## Aim of the exercise
According to the passage on foreign rule in India, what has stirred the desire to conquer India in many powerful foreign nations since very ancient times?

## Provided text
After an age-long play of action between the two forces [priests and kings], the final victory of the royal power was echoed on the soil of India for several centuries in the name of foreign monarchs professing an entirely different religion from the faith of the land [the Moguls]. But at the end of this Muslim period, another entirely new power made its appearance in the arena and slowly began to assert its prowess in the affairs of the Indian world.

This power is so new, its nature and working are so foreign to the Indian mind, its rise so inconceivable, and its vigor so insuperable that, though it wields the suzerain power up till now, only a handful of Indians understand what this power is.

We are talking of the occupation of India by England.

From very ancient times, the fame of India’s vast wealth and her rich granaries has enkindled in many powerful foreign nations the desire to conquer her. She has been, in fact, again and again conquered by foreign nations. Then why should we say that the occupation of India by England was something new and foreign to the Indian mind?

## Data

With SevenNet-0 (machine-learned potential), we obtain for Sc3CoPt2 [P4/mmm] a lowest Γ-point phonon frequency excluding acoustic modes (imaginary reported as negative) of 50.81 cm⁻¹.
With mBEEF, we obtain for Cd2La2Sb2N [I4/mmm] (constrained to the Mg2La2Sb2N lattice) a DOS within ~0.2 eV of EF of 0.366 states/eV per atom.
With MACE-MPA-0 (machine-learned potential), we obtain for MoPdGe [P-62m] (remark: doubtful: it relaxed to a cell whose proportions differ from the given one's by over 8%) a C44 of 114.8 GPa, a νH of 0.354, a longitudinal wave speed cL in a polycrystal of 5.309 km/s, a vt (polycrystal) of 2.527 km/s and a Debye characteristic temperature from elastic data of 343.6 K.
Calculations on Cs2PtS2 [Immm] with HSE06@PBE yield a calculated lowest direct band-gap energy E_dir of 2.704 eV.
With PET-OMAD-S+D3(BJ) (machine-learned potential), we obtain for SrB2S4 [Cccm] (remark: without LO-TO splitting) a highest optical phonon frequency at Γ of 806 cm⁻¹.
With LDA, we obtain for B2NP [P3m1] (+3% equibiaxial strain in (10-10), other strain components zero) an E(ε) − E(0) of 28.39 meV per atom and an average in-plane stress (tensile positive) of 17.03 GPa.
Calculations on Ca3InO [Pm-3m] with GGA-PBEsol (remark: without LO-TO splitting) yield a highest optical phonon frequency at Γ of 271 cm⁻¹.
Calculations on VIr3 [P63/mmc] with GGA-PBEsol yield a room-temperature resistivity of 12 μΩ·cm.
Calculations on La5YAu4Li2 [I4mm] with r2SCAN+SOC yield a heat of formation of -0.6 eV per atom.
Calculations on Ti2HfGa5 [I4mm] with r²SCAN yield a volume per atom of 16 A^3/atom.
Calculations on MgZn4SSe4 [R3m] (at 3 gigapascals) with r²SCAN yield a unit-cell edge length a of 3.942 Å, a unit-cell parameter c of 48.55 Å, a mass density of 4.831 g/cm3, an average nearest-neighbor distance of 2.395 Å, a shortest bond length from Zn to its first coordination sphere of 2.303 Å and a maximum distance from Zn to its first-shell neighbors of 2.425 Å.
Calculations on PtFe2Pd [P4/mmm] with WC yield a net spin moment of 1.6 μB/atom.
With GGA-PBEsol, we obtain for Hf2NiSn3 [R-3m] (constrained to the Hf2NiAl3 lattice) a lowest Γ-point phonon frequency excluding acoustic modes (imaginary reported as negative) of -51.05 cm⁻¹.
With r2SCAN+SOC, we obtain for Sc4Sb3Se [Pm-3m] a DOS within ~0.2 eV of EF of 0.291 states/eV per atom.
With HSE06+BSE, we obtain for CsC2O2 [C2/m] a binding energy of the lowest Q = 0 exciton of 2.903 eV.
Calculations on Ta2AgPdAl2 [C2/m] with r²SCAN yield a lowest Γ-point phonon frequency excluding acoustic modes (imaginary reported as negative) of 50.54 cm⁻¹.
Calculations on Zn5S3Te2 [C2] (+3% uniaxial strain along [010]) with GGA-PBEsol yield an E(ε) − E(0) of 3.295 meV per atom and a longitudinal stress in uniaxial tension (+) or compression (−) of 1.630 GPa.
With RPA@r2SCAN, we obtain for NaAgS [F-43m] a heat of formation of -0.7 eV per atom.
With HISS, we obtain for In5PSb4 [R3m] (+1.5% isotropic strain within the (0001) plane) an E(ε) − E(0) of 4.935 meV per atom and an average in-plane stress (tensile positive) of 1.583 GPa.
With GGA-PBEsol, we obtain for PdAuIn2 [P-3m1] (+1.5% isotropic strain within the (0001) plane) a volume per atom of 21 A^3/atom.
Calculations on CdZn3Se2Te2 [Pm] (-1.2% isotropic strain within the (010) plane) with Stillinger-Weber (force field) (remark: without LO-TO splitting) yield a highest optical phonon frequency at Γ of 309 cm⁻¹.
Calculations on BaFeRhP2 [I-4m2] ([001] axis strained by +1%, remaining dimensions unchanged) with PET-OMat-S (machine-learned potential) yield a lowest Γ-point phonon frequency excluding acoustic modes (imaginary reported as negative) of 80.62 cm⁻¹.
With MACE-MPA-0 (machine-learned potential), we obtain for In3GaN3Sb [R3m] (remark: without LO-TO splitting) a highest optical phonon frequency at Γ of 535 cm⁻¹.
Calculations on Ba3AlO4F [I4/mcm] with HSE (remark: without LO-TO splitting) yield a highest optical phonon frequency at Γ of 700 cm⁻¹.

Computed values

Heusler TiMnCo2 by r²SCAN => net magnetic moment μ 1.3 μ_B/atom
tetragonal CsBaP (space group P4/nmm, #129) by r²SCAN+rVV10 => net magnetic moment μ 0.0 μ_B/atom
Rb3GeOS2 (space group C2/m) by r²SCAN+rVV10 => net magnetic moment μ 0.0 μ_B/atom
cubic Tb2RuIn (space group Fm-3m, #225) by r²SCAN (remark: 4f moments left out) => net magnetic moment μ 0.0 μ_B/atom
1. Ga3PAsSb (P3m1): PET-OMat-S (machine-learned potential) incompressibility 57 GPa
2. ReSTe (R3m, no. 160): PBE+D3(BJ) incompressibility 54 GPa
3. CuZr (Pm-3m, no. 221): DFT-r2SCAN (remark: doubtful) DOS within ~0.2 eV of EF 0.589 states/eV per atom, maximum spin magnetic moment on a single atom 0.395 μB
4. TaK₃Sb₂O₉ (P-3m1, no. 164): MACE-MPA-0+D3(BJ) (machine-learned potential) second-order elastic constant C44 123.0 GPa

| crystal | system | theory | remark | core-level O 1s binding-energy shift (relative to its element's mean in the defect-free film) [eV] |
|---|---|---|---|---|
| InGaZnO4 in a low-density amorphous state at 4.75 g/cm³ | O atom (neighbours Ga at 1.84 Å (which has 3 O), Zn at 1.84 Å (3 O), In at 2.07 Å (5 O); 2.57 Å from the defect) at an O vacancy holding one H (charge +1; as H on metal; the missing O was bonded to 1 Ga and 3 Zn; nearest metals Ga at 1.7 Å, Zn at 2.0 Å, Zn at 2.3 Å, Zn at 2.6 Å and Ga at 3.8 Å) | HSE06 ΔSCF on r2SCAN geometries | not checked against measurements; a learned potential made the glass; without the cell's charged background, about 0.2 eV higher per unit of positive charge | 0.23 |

==

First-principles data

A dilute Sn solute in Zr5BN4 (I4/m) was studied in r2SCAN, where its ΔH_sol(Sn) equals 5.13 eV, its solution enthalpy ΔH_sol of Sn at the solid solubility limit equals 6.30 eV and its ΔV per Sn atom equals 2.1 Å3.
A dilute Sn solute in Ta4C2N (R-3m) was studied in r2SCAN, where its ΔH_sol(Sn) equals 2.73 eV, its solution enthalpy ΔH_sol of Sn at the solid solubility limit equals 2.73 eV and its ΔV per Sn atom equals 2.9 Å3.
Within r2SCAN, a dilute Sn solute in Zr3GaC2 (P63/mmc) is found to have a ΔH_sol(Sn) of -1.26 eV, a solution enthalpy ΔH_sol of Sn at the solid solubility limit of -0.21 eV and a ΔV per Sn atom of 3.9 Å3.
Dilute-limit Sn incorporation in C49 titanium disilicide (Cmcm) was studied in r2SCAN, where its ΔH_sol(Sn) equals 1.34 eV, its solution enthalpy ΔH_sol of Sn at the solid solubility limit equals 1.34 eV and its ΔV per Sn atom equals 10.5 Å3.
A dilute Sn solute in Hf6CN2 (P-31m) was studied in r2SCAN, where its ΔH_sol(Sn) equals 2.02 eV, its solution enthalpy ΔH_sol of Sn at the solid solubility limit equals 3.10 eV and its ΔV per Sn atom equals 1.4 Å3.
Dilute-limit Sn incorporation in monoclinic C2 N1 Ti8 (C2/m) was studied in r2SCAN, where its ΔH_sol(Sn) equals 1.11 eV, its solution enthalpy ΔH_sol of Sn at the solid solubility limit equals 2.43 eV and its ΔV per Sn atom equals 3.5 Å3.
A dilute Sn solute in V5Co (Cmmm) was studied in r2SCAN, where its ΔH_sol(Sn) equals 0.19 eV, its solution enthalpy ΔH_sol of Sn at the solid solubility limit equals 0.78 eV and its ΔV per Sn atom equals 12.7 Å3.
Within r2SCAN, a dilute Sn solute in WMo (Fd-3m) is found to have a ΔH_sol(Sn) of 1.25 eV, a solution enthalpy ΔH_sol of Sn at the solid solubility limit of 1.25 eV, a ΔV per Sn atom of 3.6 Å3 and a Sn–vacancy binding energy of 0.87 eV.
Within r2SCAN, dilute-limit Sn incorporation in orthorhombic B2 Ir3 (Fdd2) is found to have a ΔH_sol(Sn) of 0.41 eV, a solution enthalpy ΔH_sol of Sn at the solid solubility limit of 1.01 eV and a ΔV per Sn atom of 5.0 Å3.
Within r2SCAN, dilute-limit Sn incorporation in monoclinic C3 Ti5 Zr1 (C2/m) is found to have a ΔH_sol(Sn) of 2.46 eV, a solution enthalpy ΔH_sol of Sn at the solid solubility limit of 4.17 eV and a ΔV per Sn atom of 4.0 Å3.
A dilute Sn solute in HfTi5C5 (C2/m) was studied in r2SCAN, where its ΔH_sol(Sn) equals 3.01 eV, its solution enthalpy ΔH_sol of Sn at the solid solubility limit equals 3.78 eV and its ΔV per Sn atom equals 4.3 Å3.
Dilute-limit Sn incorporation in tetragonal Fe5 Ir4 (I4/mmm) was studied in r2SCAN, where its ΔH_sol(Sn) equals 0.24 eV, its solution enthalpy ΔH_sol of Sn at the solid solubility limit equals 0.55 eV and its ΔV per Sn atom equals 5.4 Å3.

## Exercise solution
The fame of India's vast wealth and her rich granaries.